Researchers at firmware security company Binarly have disclosed six vulnerabilities in U-Boot, one of the world’s most widely deployed open-source bootloaders, that could let attackers run malicious code during device startup, before the operating system or any of its security tools have a chance to load.
U-Boot underpins a huge swath of embedded Linux infrastructure, including Baseboard Management Controllers (BMCs) in enterprise servers, networking gear, industrial control systems, and IoT devices. Because the bootloader is responsible for loading the OS, flaws in its code sit beneath every other security layer on the device.
Binarly’s research focused on U-Boot’s FIT (Flattened Image Tree) signature verification code, the mechanism behind Verified Boot, which uses cryptographic signatures to confirm that only trusted firmware images are allowed to run. Two of the six bugs can lead to arbitrary code execution during verification of an untrusted image; the other four can crash a vulnerable device.
The six vulnerabilities
- BRLY-2026-037: Can crash U-Boot when processing a malicious firmware image and, under certain conditions, enables arbitrary code execution.
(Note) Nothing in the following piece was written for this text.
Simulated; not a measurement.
{"formula": "TiV2Ir", "space_group": "P4_2/mmc", "property": "electric field gradients and quadrupole couplings", "method": {"name": "r²SCAN", "program": "our DFT code", "known_error": "In our tests on 74 crystals, none a known magnet or with a U, 83 quadrupole couplings lay typically 10% from the measured ones, but small ones can be far off, and in four salts with nearly degenerate d orbitals Fe's Mössbauer splittings were mostly 1.6 to 3 times too large."}, "notes": ["The gradients are for atoms at rest. Vzz is the tensor's principal value of largest size. A coupling is the size of eQVzz/h, for the isotope's tabulated quadrupole moment Q (Stone, IAEA, INDC(NDS)-0833, 2021). The gradients are calculated with harder PAW data than usual, which can change the gradients at elements other than Ir by about a tenth.", "Spin–orbit coupling is left out, which can move the gradients at and beside Ir. In our tests it moved some heavy elements' by next to nothing, and Bi's in Bi₂Se₃ by over half.", "The gradient at Ir is less sure than the known error says. In our repeats of gradients over 0.3 × 10²¹ V/m² that passed our other checks, our DFT code's and VASP's sizes differed by over a quarter at 17 of 48 sites of Ni and 12 of 44 of Ir, against 4% of all others.", "The gradients are those of the magnetic state, whose order, uneven filling of the orbitals or slight distortion can give a site a gradient or an asymmetry that the structure's symmetry forbids. Where it makes a site's atoms differ, the largest is given. An NQR line leaves out the hyperfine field of that order, which would split it."], "caution": "Some of these results are doubtful; see the notes after them.", "structure": {"cell": {"a": 4.8, "c": 4.902}, "sites": [["Ti", "2e", 0, 0, 0.25], ["V", "4k", 0.2524, 0.5, 0.5], ["Ir", "2c", 0, 0.5, 0]], "relaxed_in": "r²SCAN", "starting_structure": "a calculated one from the Open Quantum Materials Database"}, "values": {"sites": {"Ti": {"Vzz_1e21_V_per_m2": 5.72, "asymmetry": 0.0, "isotope": "49Ti", "quadrupole_coupling_size_MHz": 34.1, "highest_NQR_line_MHz": 7.32}, "V": {"Vzz_1e21_V_per_m2": -1.59, "asymmetry": 0.3, "isotope": "51V", "quadrupole_coupling_size_MHz": 2.0, "highest_NQR_line_MHz": 0.425}}}, "ground_state": {"method": "r²SCAN", "program": "our DFT code", "energy_above_hull_meV_per_atom": 43, "magnetic_order": "antiferromagnetic", "kind_of_order_is_decided_in_this_method": false}, "notes_on_the_results": {"notes": ["Among the atoms of Ir, Vzz lies along 2 different directions.", "By Löwdin's projections, Ir's d orbitals hold 7.90 electrons, and dxy + dx²−y² − (dxz + dyz)/2 − dz² is +0.01, with z along the axis of Vzz. These counts move charge from anions to cations, so they compare only between sites with like neighbours, and to about 0.03 electron. A positive imbalance makes Vzz more positive, but uneven p orbitals, which aren't counted, often outweigh it.", "At Ti and V, a coarser mesh of k-points may change the gradient by up to a quarter, or by 0.04 × 10²¹ V/m² where it is small.", "The remaining notes are on the crystal's structure and ground state.", "The magnetic order is undecided, since the lowest states are too close to rank with confidence. Only some starts reach its moments, and DFT often gives such a metal moments that the real one lacks, so this one's may not be real."]}, "run_times": {"this_property": ["Our DFT code, r²SCAN single point with electric field gradients, 2 runs (16 atoms, spin-polarised, 800 eV cutoff): 56 s (384 k-points) and 98 s (882 k-points) on 16 vCPUs (AMD EPYC).", "Our DFT code, r²SCAN single point (16 atoms, 350 k-points, spin-polarised): 29 s on 16 vCPUs (AMD EPYC).", "Together these used 49 vCPU-minutes."]}}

- BRLY-2026-038: A memory corruption bug that can allow arbitrary code execution during signature verification.
- BRLY-2026-039: An out-of-bounds read that crashes devices by forcing U-Boot to read past the firmware image.
- BRLY-2026-040: A null pointer dereference triggered by a specially crafted image.
- BRLY-2026-041: Improper validation of externally stored firmware data that causes crashes.
- BRLY-2026-042: An unbounded recursion flaw that exhausts stack memory and crashes the bootloader.
Binarly says most of the affected code has existed since U-Boot version 2013.07, meaning the flaws potentially touch more than 50 stable releases of the project, along with the many downstream vendor forks built on that codebase.
Because exploitation happens before the OS starts, successful attacks could disable firmware security protections, tamper with the boot process, or plant persistent firmware-level malware that is extremely difficult to detect with conventional endpoint tools. Binarly notes that physical access isn’t always required: on systems like BMCs that support remote firmware updates, an attacker who has already compromised the management interface could simply upload a malicious firmware image to trigger the flaws.
Binarly reported the issues to U-Boot maintainers and submitted patches for all six, which have been merged upstream. However, since U-Boot is embedded into vendor-specific firmware, device manufacturers must integrate the fixes into their own updates before customers receive them. Older or unsupported hardware that no longer gets firmware updates may never be patched.